These surveys contain a wealth of information on the stellar population of Virgo galaxies, and on the properties of the neutral gas (available for star formation) and dust (produced during stellar evolution) in the cluster. A major ingredient, however, is still lacking for a complete study of the evolution of galaxies in clusters: the present day star formation activity. This can be determined from the UV flux emitted by the youngest stellar population, provided that dust extinction can be accurately determined, for instance, using the far-IR to UV flux ratio (Cortese et al. 2008a)⁴. Furthermore, our previous studies have proved that combining multifrequency spectrophotometric data covering the entire electromagnetic spectrum, from the far-UV to radio wavelengths, with multizone models of galaxy evolution, is one of the most reliable and powerful ways to reconstruct the evolution of galaxies in clusters.

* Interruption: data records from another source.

Simulation summary

HfRuRhZn (Pmmm, orthorhombic) by r2SCAN meta-GGA => closest Hf–Ru contact distance 2.70 Å, closest Rh–Zn contact distance 2.70 Å
TiRhPt3 (C2/m) by r2SCAN meta-GGA => absorptive part of the interband relative permittivity at 0.5 eV 116, absorptive part of the interband relative permittivity at 0.75 eV 78, absorptive part of the interband relative permittivity at 1 eV 53, absorptive part of the interband relative permittivity at 1.25 eV 40, absorptive part of the interband relative permittivity at 1.5 eV 42, absorptive part of the interband relative permittivity at 2 eV 37
Nb2Fe3Al (P63/mmc) by r2SCAN meta-GGA => principal EFG component Vzz at the Al site -1.46 ×10²¹ V/m², electric field gradient asymmetry η at the aluminum nucleus 0.00, modulus of the aluminum nuclear quadrupole coupling e²Qq/h 5.17 MHz, highest Al NQR frequency 1.55 MHz
Ag5HgCl12 (P-1, triclinic) by HSE06 hybrid DFT => calculated bandgap 1.45 eV
Mg2Rh3Ge (P-3m1) by r2SCAN meta-GGA => Rh 4d PDOS at EF (states/eV/Rh atom) 0.32, Ge 4s PDOS at EF (states/eV/Ge atom) 0.033, Ge 4p PDOS at EF (states/eV/Ge atom) 0.12
C16H14N2O4Pb (C2/c, monoclinic) by r²SCAN+rVV10 => number of electrons in occupied 2p states per N atom 3.5, nitrogen 2p band centre (filled states only, valence band top at zero) -4.81 eV, number of electrons in occupied 1s states per H atom 0.7, hydrogen 1s band centre (filled states only, valence band top at zero) -5.80 eV, number of electrons in occupied 6s states per Pb atom 1.9, lead 6s band centre (filled states only, valence band top at zero) -5.17 eV
ordered CaGa1.5Al2.5 (Ibam, orthorhombic) by r2SCAN meta-GGA => principal EFG component Vzz at the Ca site 0.76 ×10²¹ V/m², electric field gradient asymmetry η at the calcium nucleus 0.03, modulus of the calcium nuclear quadrupole coupling e²Qq/h 0.746 MHz, highest Ca NQR frequency 0.160 MHz
HfTiC (C2/m, monoclinic) by r2SCAN meta-GGA => total DOS at the Fermi energy calculated with SOC 0.56 per eV per atom, spin-orbit-corrected cohesive energy E_coh 6.79 eV atom⁻¹
NaCu2NbS4 (Ama2, orthorhombic) by r2SCAN meta-GGA => effective electron mass in the a direction 0.94 m_0, electron effective mass along c 2.0 m_0, me* along b 48 m_0
Sc5Rh6Ga (Immm) by r2SCAN meta-GGA => mean net atomic charge of Sc from Bader analysis 1.57 e, mean net atomic charge of Rh from Bader analysis -1.35 e, mean net atomic charge of Ga from Bader analysis 0.27 e
Pd3Au2Ga8 (Cmmm, orthorhombic) by r2SCAN meta-GGA => resistivity–mean free path product along the worst axis 16.5 ×10⁻¹⁶ Ω m²
Hf2TiAl (Pmma, orthorhombic) by r2SCAN meta-GGA => DOS at EF 0.55 per eV per atom
LaIrAuGe2 (P4/nmm) by r2SCAN meta-GGA => L* (CIELAB colour) 73, CIE 1976 a* coordinate 4, b* value 5, C* 6
TiMoS3 (P21/m, monoclinic) by r2SCAN meta-GGA => ⟨V_Bader⟩(Ti) 9.2 Å^3, ⟨V_Bader⟩(Mo) 12.9 Å^3, ⟨V_Bader⟩(S) 20.9 Å^3
LaNi9Si2 (I41/amd, tetragonal) by r2SCAN meta-GGA => unscreened plasma energy of the conduction electrons 2.79 eV, lowest principal unscreened plasma frequency 2.18 eV, first (lowest) plasmon energy 14.94 eV, −ε1/ε2 at 633 nm 0.44, solar energy absorption of an opaque layer 34 %, visible light transmittance of a 10 nm film 21 %
LiAuIn2Te4 (I-42m, tetragonal) by r²SCAN+rVV10 => volume 32.4 Å3/atom
Ce3TaO6Br3 (P63/m) by r²SCAN+U => principal EFG component Vzz at the Ta site -44.6 ×10²¹ V/m², electric field gradient asymmetry η at the tantalum nucleus 0.00, modulus of the tantalum nuclear quadrupole coupling e²Qq/h 3422 MHz, highest Ta NQR frequency 733 MHz, principal EFG component Vzz at the O site -1.31 ×10²¹ V/m², electric field gradient asymmetry η at the oxygen nucleus 0.72
Mg6RhAg (I4/mmm) by r2SCAN meta-GGA => stiffness matrix element C11 111 GPa, stiffness matrix element C12 23.8 GPa, stiffness matrix element C13 46.1 GPa, stiffness matrix element C33 62.6 GPa, stiffness matrix element C44 56.8 GPa, stiffness matrix element C66 24.1 GPa
PtAu2Al6 (Immm) by r2SCAN meta-GGA => G-modulus 43.1 GPa, modulus of elasticity in tension 116 GPa, Poisson ratio (ν) 0.34, crystallographic density Dx 7.78 g/cm^3, K 124 GPa, universal anisotropy 0.32
HoAl3 (R-3m, rhombohedral) by r2SCAN meta-GGA => volume 18.9 Å3/atom
BaSrB2O5 (P21/c, monoclinic) by r2SCAN meta-GGA => electron effective mass along a direction 13° from [100] 0.47 m_0, me* along b 0.53 m_0, effective mass of electrons at an angle of 13° to the normal of the ab plane 0.55 m_0
Pr3Mn2Sb3O14 (R-3m, rhombohedral) by r²SCAN+U => m*_DOS (electrons) 0.26 m_0, effective density of states in the conduction band at 300 K 3.4e+18 per cm³, CB1–CB2 separation within the CBM spin channel 1.50 eV, spin splitting between the conduction band edges 0.09 eV, hole effective mass mp* 8.1 m_0, hole DOS effective mass 10 m_0
ScTe2 (Cmcm) by r²SCAN+rVV10 => absorptive part of the interband relative permittivity at 3 eV 10, absorptive part of the interband relative permittivity at 5 eV 6.4
TiRuP (P-62m, hexagonal) by r2SCAN meta-GGA => number of electrons in occupied 3d states per Ti atom 2.9, DOS-weighted average of E − EF over occupied Ti 3d states -2.49 eV, number of electrons in occupied 4d states per Ru atom 7.3, DOS-weighted average of E − EF over occupied Ru 4d states -3.16 eV, number of electrons in occupied 3p states per P atom 3.6, DOS-weighted average of E − EF over occupied P 3p states -5.24 eV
Calculated properties

When GaVO4 (Cmcm) is calculated with r²SCAN (remark: doubtful), the average electron effective mass is 3.37 m_e.
We ran r²SCAN on the point defect S_O in orthorhombic BiCuO2 (Immm, #71) (1 of 16 replaced) and found that its ΔE_sub is 2.1 eV.
We ran r2SCAN+SOC on the point defect Ga_In in orthorhombic InTi2 (Cmcm, #63) (1 of 12 replaced) (remark: doubtful: it includes the strain energy of another functional's geometry) and found that its ΔE_sub is -0.4 eV.
We ran r2SCAN+rVV10 on the (11-20) surface of YScCu2O4 (P-3m1) (6.7 Å film) and found that its CBM depth below vacuum is 1.7 eV.
When orthorhombic Al5Ru6Ta (Cmmm, #65) is calculated with HSE, the mean density of states in a window of roughly ±0.4 eV centred on EF is 0.486 states/eV per atom.
When the (100) tetragonal PdMgSrGe2 surface (I-4m2, #119) (d_slab = 4.3 Å) is calculated with r2SCAN+rVV10 (remark: doubtful), the mean density of states in a window of roughly ±0.2 eV centred on EF is 0.498 states/eV per atom.
When tetragonal InLaMgSiO6 (I-4, #82) is calculated with WC, the hole effective mass (harmonic mean over directions) is 3.220 m_e.
When the point defect Sn_Ge (next to 1 Ge, 3 Pd and 5 Zr) in monoclinic PdZr2Ge2 (C2/m, #12) (1 of 12 replaced) is calculated with r²SCAN, the lattice parameter a is 10.38 Å, the cell parameter along the b axis is 4.058 Å, the lattice parameter c is 9.758 Å, the mean distance between the dopant and its 9 nearest neighbours is 2.824 Å and the atomic volume change ΔΩ/Ω0 is 1.623 %.
When a neutral Li interstitial in TlMnSbI6 (P312) (27-atom cell) is calculated with PBEsol+DMFT, the largest persistent d-electron local moment in the paramagnet is 4.879 μ_B and the highest instantaneous on-site magnetic moment of the d electrons is 4.891 μ_B.
We ran optPBE-vdW on the (110) monoclinic AgTeSe4 surface (P2/c, #13) (d_slab = 7.9 Å) and found that its mean density of states in a window of roughly ±0.2 eV centred on EF is 0.449 states/eV per atom.
We ran BLYP on Hf substituting for Ca in CaY2Al9 (R-3m) (1 in 4) and found that its mean density of states in a window of roughly ±0.4 eV centred on EF is 0.480 states/eV per atom.
We ran r²SCAN on a neutral Ag vacancy in KAg3CdC6N6 (P312) (34-atom cell, from the pure elements) (remark: doubtful: it includes the strain energy of another functional's geometry) and found that its formation enthalpy is 2.3 eV.
We ran r²SCAN on a neutral Zn-on-Zr antisite in Hf3Zr3ZnBi2 (P31m) (27-atom cell) and found that its mean density of states in a window of roughly ±0.4 eV centred on EF is 0.590 states/eV per atom.
We ran PET-OMat-S (machine-learned potential) on Y2Fe2CSi2 (C2/m) and found that its K0 is 127 GPa.
When the point defect V_Pt^{×} (12-fold site) in tetragonal Pt4Si (P4/nmm, #129) (supercell of 40 atoms) is calculated with GGA-PBEsol, the mean density of states in a window of roughly ±0.4 eV centred on EF is 0.682 states/eV per atom.
When Mg4ScSe5 (I4/mmm) is calculated with SOGGA, the mean density of states in a window of roughly ±0.2 eV centred on EF is 0.234 states/eV per atom.
We ran HSE on the (100) tetragonal Cu2MgGeSe4 surface (I-42m, #121) (d_slab = 5.7 Å) and found that its calculated min. direct gap is 2.966 eV.
We ran MS0 on the point defect V_Zr^{×} in monoclinic ZrHf2ScN4 (P2/m, #10) (32 atoms per supercell, pure elements as reference) (remark: doubtful: it includes the strain energy of another functional's geometry) and found that its formation enthalpy is 2.4 eV.
We ran DD-PBE0 on AgAlO2 (Pna21) and found that its calculated maximum bandgap in the neighbourhood of the Fermi energy is 3.191 eV and its calculated energy gap between occupied and unoccupied states is 3.191 eV. As measured, it has a band gap of 2.83 eV.
We ran GGA-PBEsol on the point defect Zr_Co^{×} in cubic Cu4CoZr (F-43m, #216) (supercell of 24 atoms) (remark: doubtful) and found that its net spin magnetic moment per cell is 0.662 μ_B.
When a nanosheet of orthorhombic NiFe2Te2 (Ibam, #72) (1 monolayer) is calculated with HSE06+D3(BJ), the work function φ is 4.4 eV.
When the point defect Ru_Ti^{×} in tetragonal RuTiBa2O6 (P4/mmm, #123) (40 atoms per supercell, pure elements as reference) is calculated with r2SCAN+D3(BJ)-ATM (remark: doubtful: it includes the strain energy of another functional's geometry), the formation enthalpy is 6.9 eV.
When the (11-20) trigonal V2Nb2CN3 surface (P3m1, #156) (d_slab = 4.3 Å) is calculated with HSE, the calculated bandgap is 0.0 eV.
We ran r²SCAN on the point defect Mn_Ni (5-fold site) in tetragonal IrNi3La2Ge4 (P-4m2, #115) (1 of 12 replaced) and found that its mean density of states in a window of roughly ±0.4 eV centred on EF is 0.513 states/eV per atom, its degree of spin polarisation around EF is -0.44 % and its maximum spin magnetic moment on a single atom is 3.554 μ_B.
When ilmenite-type TiMgO3 is calculated with r²SCAN, the lattice parameter a is 5.054 Å and the lattice parameter c is 13.88 Å. In the lab, TiMgO3 (R-3) shows a = 5.054, c = 13.898 Å (geikielite, ilmenite type, 299 K, X-ray diffraction).
When the point defect Hf_Cu in stannite CdCu2GeTe4 (1 of 8 replaced) is calculated with r²SCAN, the lattice parameter a is 6.225 Å, the lattice parameter c is 12.32 Å, the mean distance between the dopant and its 4 nearest neighbours is 2.741 Å and the atomic volume change ΔΩ/Ω0 is 4.109 %.
When tetragonal Zn3Cu2Nb (P4/mmm, #123) is calculated with GAM (remark: doubtful: it includes the strain energy of another functional's geometry), the formation energy from the elements is -0.1 eV per atom.
We ran SevenNet-l3i5 (machine-learned potential) on HfTi3O8 (Immm) and found that its average volume per atom is 11 Å³/atom.
When the point defect Cu_i^{×} in triclinic US2O9 (P-1, #2) (24 atoms per supercell, pure elements as reference) is calculated with MACE-MPA-0 (machine-learned potential), the formation enthalpy is 0.4 eV.
We ran HSE on the point defect As_Ga^{×} (next to 2 P and 2 Sb) in orthorhombic ordered GaP0.25As0.25Sb0.5 (Pmm2, #25) (supercell of 32 atoms) and found that its calculated maximum bandgap in the neighbourhood of the Fermi energy is 0.636 eV and its calculated energy gap between occupied and unoccupied states is 0.636 eV.
We ran DSH on the point defect Re_Hg in cinnabar-type HgSe (1 of 12 replaced) (remark: doubtful: the run may have ended in a false, metastable or unconverged electronic or spin state) and found that its calculated maximum bandgap in the neighbourhood of the Fermi energy is 0.264 eV and its calculated energy gap between occupied and unoccupied states is 0.000 eV. As measured, undoped HgSe (F-43m) has a band gap of 0.0 eV (zero-gap material).
We ran PBEsol+D3(BJ) on the (100) orthorhombic AgAu5 surface (Cmmm, #65) (d_slab = 12.4 Å) and found that its mean density of states in a window of roughly ±0.2 eV centred on EF is 0.265 states/eV per atom.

The galaxy-cluster interaction responsible for the gas removal in the outer discs of spirals truncates the star formation activity producing reversed color gradients with respect to normal, unperturbed objects (Boselli et al. 2006). In dwarf, star forming systems, models indicate that the gas removal is so efficient in stopping the activity on short time scales (<2 Gyr), producing objects with structural and spectrophotometric properties similar to those of dwarf ellipticals (Boselli et al. 2008a,b). Furthermore, the UV radiation is the most important heating source of the interstellar medium, and its quantification is critical for constraining the physical equilibrium between the different components of the ISM. Contrary to star forming systems, in massive ellipticals the UV emission is dominated by the old stellar population (UV upturn, O’Connell 1999; Deharveng et al. 2002; Boselli et al. 2005a; Donas et al. 2007) although some residual star formation can still be present.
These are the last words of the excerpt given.